A Grade 10 student arrives at Nakuru High Senior School

Grade 10 students and their parents queue for clearance at Nakuru High Senior School on January 12, 2026 for admission.

Photo credit: Boniface Mwangi | Nation Media Group

When the current Grade 10 learners joined Grade 7 they started on a curriculum that was still largely theoretical. They had no textbooks. Teachers were not enough for junior school and those available were improvising. Parents were confused. The system was learning, with children as the guinea pigs.

Four years later, history is repeating itself. These same learners have joined senior school only to find, once again, missing textbooks, unprepared teachers and unclear pathways.

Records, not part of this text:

Simulation summary

Sc6CSe2 [P21/c] by r2SCAN -> scandium 3d occupation number per atom 1.9, occupied Sc 3d band center relative to the Fermi level -1.74 eV, carbon 2p occupation number per atom 3.5, occupied C 2p band center relative to the Fermi level -2.72 eV, selenium 4p occupation number per atom 4.6, occupied Se 4p band center relative to the Fermi level -5.30 eV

Simulation summary

According to r2SCAN+rVV10, F-43m AlSb(110) on Pn-3m Cu2O(110), fit 2 has a work of separation of 1.27 J m⁻², a shortest film–substrate distance of 1.79 Å and an interfacial dipole energy of 0.593 eV.

According to r2SCAN+rVV10, tetragonal TiAl3(112) deposited on hexagonal Ru(10-11) has a work of separation of 5.28 J m⁻², a shortest film–substrate distance of 2.47 Å and a work function of TiAl3 minus that of Ru of -0.778 eV.

At the r2SCAN+rVV10 level, orthorhombic Rb2PtS2(001) deposited on rhombohedral Al2O3(11-23) shows a work of separation of 0.858 J m⁻², a shortest film–substrate distance of 2.44 Å and an interfacial dipole energy of -3.18 eV.

At the r2SCAN+rVV10 level, Ag(111) on Sr-ended SrHfO3(101) (orthorhombic perovskite structure) (remark: this method failed a lab check: a work of adhesion's change between two substrates) shows a work of separation of 0.720 J m⁻², a W_ad (capped at 2γ_metal) of 0.720 J m⁻² and a wetting angle of 115 degrees.

According to r2SCAN+rVV10, face-centered cubic Au(111) deposited on hexagonal Li3P(10-10) (remark: this method failed a lab check: work of separation) has a work of separation of 1.13 J m⁻².

At the r2SCAN+rVV10 level, cubic ZnSe(110) deposited on cubic La2Hf2O7(110) shows a work of separation of 0.721 J m⁻², a shortest film–substrate distance of 1.96 Å and an interfacial dipole energy of 1.57 eV.

According to r2SCAN+rVV10, Ru(0001) on MgO(001) (rock salt type) (remark: this method failed a lab check: a work of adhesion's change between two substrates) has a work of separation of 0.850 J m⁻², a W_ad (capped at 2γ_metal) of 0.852 J m⁻² and a wetting angle of 137 degrees.

According to r2SCAN+rVV10, cubic MgSe(100) deposited on cubic LaN(100) has a work of separation of 1.06 J m⁻², a shortest film–substrate distance of 2.45 Å and an interfacial dipole energy of 2.60 eV.

At the r2SCAN+rVV10 level, face-centered cubic Pt(100) deposited on trigonal Hf2N2S(01-11), fit 3 (remark: this method failed a lab check: work of separation) shows a work of separation of 2.45 J m⁻².

At the r2SCAN+rVV10 level, delafossite PtCoO2(01-12) deposited on hexagonal Sc2O2S(0001) (remark: this method failed a lab check: work of separation) shows a work of separation of 1.41 J m⁻².

At the r2SCAN+rVV10 level, Pm-3m BaSnO3(110) on Cm ScAl3N4(010) [wurtzite (11-20)] shows a work of separation of 1.88 J m⁻², a shortest film–substrate distance of 1.78 Å and an interfacial dipole energy of -0.305 eV.

At the r2SCAN+rVV10 level, Au(111) on MoC(10−10) (tungsten carbide type) shows a work of separation of 2.47 J m⁻², a W_ad (capped at 2γ_metal) of 2.45 J m⁻², a wetting angle of 0 degrees and an interfacial distance of 1.95 Å.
DFT results

r2SCAN shifted to the HSE06 gap gives B₂LaO₆Rh (space group R3̄, #148) a refractive index at 589 nm (E ⊥ c) of 2.06 and a c-axis refractive index at 589 nm of 1.93.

{"formula": "SrSnGeO5", "sg": "C2/c", "xc": "RS-DDH+SOC", "theoretical largest gap near EF [eV]": 5.433, "theoretical E_gap (HOMO-LUMO) [eV]": 5.433}
{"formula": "Ge₃S₂Se₂Sn", "sg": "Cm, monoclinic", "xc": "rVV10", "theoretical largest gap near EF [eV]": 0.936, "theoretical E_gap (HOMO-LUMO) [eV]": 0.936}
{"formula": "moissanite-6H (silicon carbide)", "case": "Ni dopant on a Si site (site 3 of 3), 1 in 24", "lab value": "undoped SiC (6H, P63mc): band gap 3.0 eV (298 K)", "xc": "LDA", "remark": "doubtful: the moment doesn't fit the electron count, so bands are partly filled on this k-mesh", "theoretical largest gap near EF [eV]": 0.553, "theoretical E_gap (HOMO-LUMO) [eV]": 0.000}
{"formula": "Cu₂MoSe₄", "sg": "I-42m, tetragonal", "case": "neutral Mo vacancy, 35-atom cell", "xc": "rVV10", "theoretical largest gap near EF [eV]": 0.450, "theoretical E_gap (HOMO-LUMO) [eV]": 0.000}
{"formula": "Cl₆LiNa₂Sc", "sg": "R3, rhombohedral", "case": "neutral Sc on the Na site (site 2 of 2), 40-atom cell", "xc": "PBEsol", "theoretical largest gap near EF [eV]": 3.486, "theoretical E_gap (HOMO-LUMO) [eV]": 0.000}
{"formula": "Al₃Ga₃N₇Sc", "sg": "Cm, monoclinic", "case": "neutral N vacancy (site 5 of 7), 42-atom cell", "xc": "DD-RSH-CAM", "remark": "doubtful", "theoretical largest gap near EF [eV]": 1.721}
{"formula": "δ-strontium metasilicate", "case": "K dopant on a Sr site (site 3 of 3), 1 in 6", "xc": "DD-r2SCANH", "theoretical largest gap near EF [eV]": 5.429, "total spin magnetic moment of the cell [μB]": 1, "largest single-site spin moment (m_max) [μB]": 0.647}
{"formula": "Cl₆Cs₂TiTl", "sg": "R-3, rhombohedral", "xc": "HSE06", "remark": "doubtful", "theoretical largest gap near EF [eV]": 2.714}
{"formula": "mercury telluride (HgTe)", "sg": "P3₂21, trigonal", "case": "As dopant on a Hg site, 1 in 12", "lab value": "undoped HgTe (F-43m): band gap 0 eV (a semimetal, at an unstated temperature)", "xc": "HSE06", "theoretical largest gap near EF [eV]": 0.323, "theoretical E_gap (HOMO-LUMO) [eV]": 0.000}
{"formula": "MgCd3Te4", "sg": "P-43m", "xc": "DD-r2SCANH", "theoretical largest gap near EF [eV]": 2.362, "theoretical E_gap (HOMO-LUMO) [eV]": 2.362}
{"formula": "AsS₂Sb₂", "sg": "C2/m, monoclinic", "case": "Mn dopant on a Sb site (3-fold site), 1 in 12", "xc": "r2SCAN+rVV10", "theoretical largest gap near EF [eV]": 0.215, "theoretical E_gap (HOMO-LUMO) [eV]": 0.215}
{"formula": "AsFO", "sg": "P2₁/c, monoclinic", "case": "Mg dopant on an As site, 1 in 8", "xc": "r2SCAN", "theoretical largest gap near EF [eV]": 2.686, "theoretical E_gap (HOMO-LUMO) [eV]": 1.273}
{"formula": "GeK₃Se₃", "sg": "C2/m, monoclinic", "case": "neutral Se vacancy (7-fold site), 28-atom cell", "xc": "PBEsol", "theoretical largest gap near EF [eV]": 1.381, "theoretical E_gap (HOMO-LUMO) [eV]": 1.381}
{"formula": "GaO₈V₃", "sg": "Cm, monoclinic", "xc": "MS-B86bl", "theoretical largest gap near EF [eV]": 1.015, "theoretical E_gap (HOMO-LUMO) [eV]": 0.000}
{"formula": "K₂PdS₂", "sg": "Immm, orthorhombic", "xc": "HSE06", "theoretical largest gap near EF [eV]": 2.239, "theoretical E_gap (HOMO-LUMO) [eV]": 2.239}
{"formula": "HgS₄Te₄Zn₇", "sg": "P3m1, trigonal", "case": "P dopant on a Te site (site 4 of 4), 1 in 12", "xc": "HSE06", "theoretical largest gap near EF [eV]": 0.443, "theoretical E_gap (HOMO-LUMO) [eV]": 0.000}
{"formula": "R-niobium pentoxide", "sg": "C2/m, monoclinic", "case": "Si dopant on an O site (next to 2 Nb), 1 in 30", "lab value": "undoped Nb2O5 (phase not stated): band gap 3.4 eV (approximate)", "xc": "r2SCAN", "theoretical largest gap near EF [eV]": 1.989, "theoretical E_gap (HOMO-LUMO) [eV]": 0.193}
{"formula": "O₆Ra₂TaTl", "sg": "Fm-3m, cubic", "case": "Zn dopant on a Tl site, 1 in 4", "xc": "HSE06", "theoretical largest gap near EF [eV]": 3.250, "theoretical E_gap (HOMO-LUMO) [eV]": 0.000, "total spin magnetic moment of the cell [μB]": 1, "largest single-site spin moment (m_max) [μB]": 0.090}
{"formula": "Sr2ScTaO6", "sg": "C2/m", "case": "Re substituting for Ta, 1 in 4", "xc": "mTASK", "theoretical largest gap near EF [eV]": 2.132, "theoretical E_gap (HOMO-LUMO) [eV]": 0.321}
{"formula": "PbCd5S6", "sg": "Pm", "xc": "RS-DDH", "theoretical largest gap near EF [eV]": 2.351, "theoretical E_gap (HOMO-LUMO) [eV]": 2.351}
{"formula": "HfTi2SiC4", "sg": "P3m1", "xc": "LAK", "theoretical largest gap near EF [eV]": 1.123, "theoretical E_gap (HOMO-LUMO) [eV]": 1.123}
{"formula": "Na₂O₄Rb₂Th", "sg": "C2/m, monoclinic", "case": "Ca dopant on a Na site, 1 in 6", "xc": "HSE06", "theoretical largest gap near EF [eV]": 2.820, "theoretical E_gap (HOMO-LUMO) [eV]": 0.000}
{"formula": "Ge₂Si₇Sn₃", "sg": "P3m1, trigonal", "case": "Pb dopant on a Sn site (site 3 of 3), 1 in 9", "xc": "HSE06", "theoretical largest gap near EF [eV]": 0.620, "theoretical E_gap (HOMO-LUMO) [eV]": 0.620}
{"formula": "Ga₄In₃N₈Sc", "sg": "Pm, monoclinic", "case": "Hg dopant on an In site (site 2 of 3), 1 in 6", "xc": "PBEsol", "theoretical largest gap near EF [eV]": 0.470, "theoretical E_gap (HOMO-LUMO) [eV]": 0.000}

Calculated properties

| Compound | Symmetry | Case | Theory | Result |
|---|---|---|---|---|
| trigonal MgAl₁₁N₈As₄ | P3m1, #156 | far pair | r2SCAN+D3(BJ)-ATM | density of states within about 0.4 eV of the Fermi level 0.069 states/eV per atom; interaction energy of the pair (negative for attraction) -0.051 eV |
| hexagonal W₂Ru₃Co₃ | P6̄m2, #187 | V_Co× center, 24-atom cell | GGA-PBEsol | density of states within about 0.4 eV of the Fermi level 0.997 states/eV per atom |
| monoclinic V₁₀Mo | C2/m, #12 | - | r2SCAN+D3(BJ)-ATM | density of states within about 0.4 eV of the Fermi level 1.425 states/eV per atom |
| orthorhombic Sr₄Pt₂Cd₆Al₅Ga₃ | Fmm2, #42 | - | r2SCAN+SOC | density of states within about 0.4 eV of the Fermi level 0.405 states/eV per atom |
| rhombohedral V₂Ta₃Nb₂C₇ | R3m, #160 | O_C center (site 3 of 7), 14.3% O | HSE | density of states within about 0.4 eV of the Fermi level 0.367 states/eV per atom |
| YFeGe | I4/mmm | Zn substituting for Ge, 1 in 10 | GGA-PBEsol | density of states within about 0.4 eV of the Fermi level 0.760 states/eV per atom; spin polarisation near the Fermi level -24.87 %; net spin moment of the cell 3.295 μB; largest spin moment on one atom 0.568 μB |
| La6AlBi | P4/mmm | - | DFT-LDA | density of states within about 0.4 eV of the Fermi level 1.132 states/eV per atom |
| tetragonal Y₂HfP₃ | I4/mmm, #139 | Hf_Y× center, 30-atom cell | MS-PBEl | density of states within about 0.4 eV of the Fermi level 0.280 states/eV per atom |
| TiW3 | Fm-3m | neutral Ti-on-W antisite (next to 8 W), 32-atom cell | SCAN+rVV10 | density of states within about 0.4 eV of the Fermi level 0.891 states/eV per atom |
| triclinic ScCu₂Zn₁₀ | P1̄, #2 | - | HSE | density of states within about 0.4 eV of the Fermi level 0.292 states/eV per atom |
| tetragonal FeNiAu₂ | P4mm, #99 | - | HISS | density of states within about 0.4 eV of the Fermi level 0.289 states/eV per atom; spin polarisation near the Fermi level -24.38 %; largest spin moment on one atom 3.516 μB |
| cubic MgYCu₂ | Fm3̄m, #225 | Pd_Cu center, 3.12% Pd | HSE | density of states within about 0.4 eV of the Fermi level 0.570 states/eV per atom |
| fluorite-type PtSn₂ | - | - | HISS | density of states within about 0.4 eV of the Fermi level 0.266 states/eV per atom |
| Sr2PdCu4Sb3 | P-4m2 | neutral Pd-on-Cu antisite (site 2 of 3), 30-atom cell | HSE12 | density of states within about 0.4 eV of the Fermi level 0.244 states/eV per atom |
| hexagonal Nb₂CuAl₃ | P6₃/mmc, #194 | - | GGA-PBEsol | density of states within about 0.4 eV of the Fermi level 0.368 states/eV per atom |
| Sn2CdTe3 | Fmmm | - | HSE | density of states within about 0.4 eV of the Fermi level 0.145 states/eV per atom |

This cohort is not a pilot group in the usual sense. They are over one million children, an entire generation subjected to an experiment whose outcomes remain uncertain. No serious system gambles so widely without safety nets.

Competency-Based Education (CBE) promised relevance, skills and flexibility. Yet today, many schools are fumbling with subject combinations, staffing and infrastructure gaps. Career guidance, a core pillar of the system, remains weak. The result is a curriculum that feels chaotic rather than empowering.

Kenya is not the first country to attempt radical curriculum reform and stumble. Australia’s Outcomes Based Education experiment in the 1990s was abandoned after teachers complained it was vague, bureaucratic and weakened academic standards.

South Africa’s Curriculum 2005, also outcomes based, was eventually scrapped and replaced after it proved too complex and poorly implemented. These countries had the institutional capacity and political courage to stop, review and redirect their reforms before an entire generation was lost.

Kenya has no clear remedy should CBE fall short. There is no publicly articulated Plan B for learners who emerge inadequately prepared, no special admissions pathways, and no structured transition into technical skills, enterprise or agriculture.

There is no shame in course correcting. Policy maturity is not stubbornness, it is responsiveness. Kenya must urgently publish a national remedial and transition framework, fast track teacher retraining and textbook provision, and open an honest national conversation on whether aspects of CBE need revision or pause. Because if this system fails, it will not be policymakers who pay the price, it will be the children.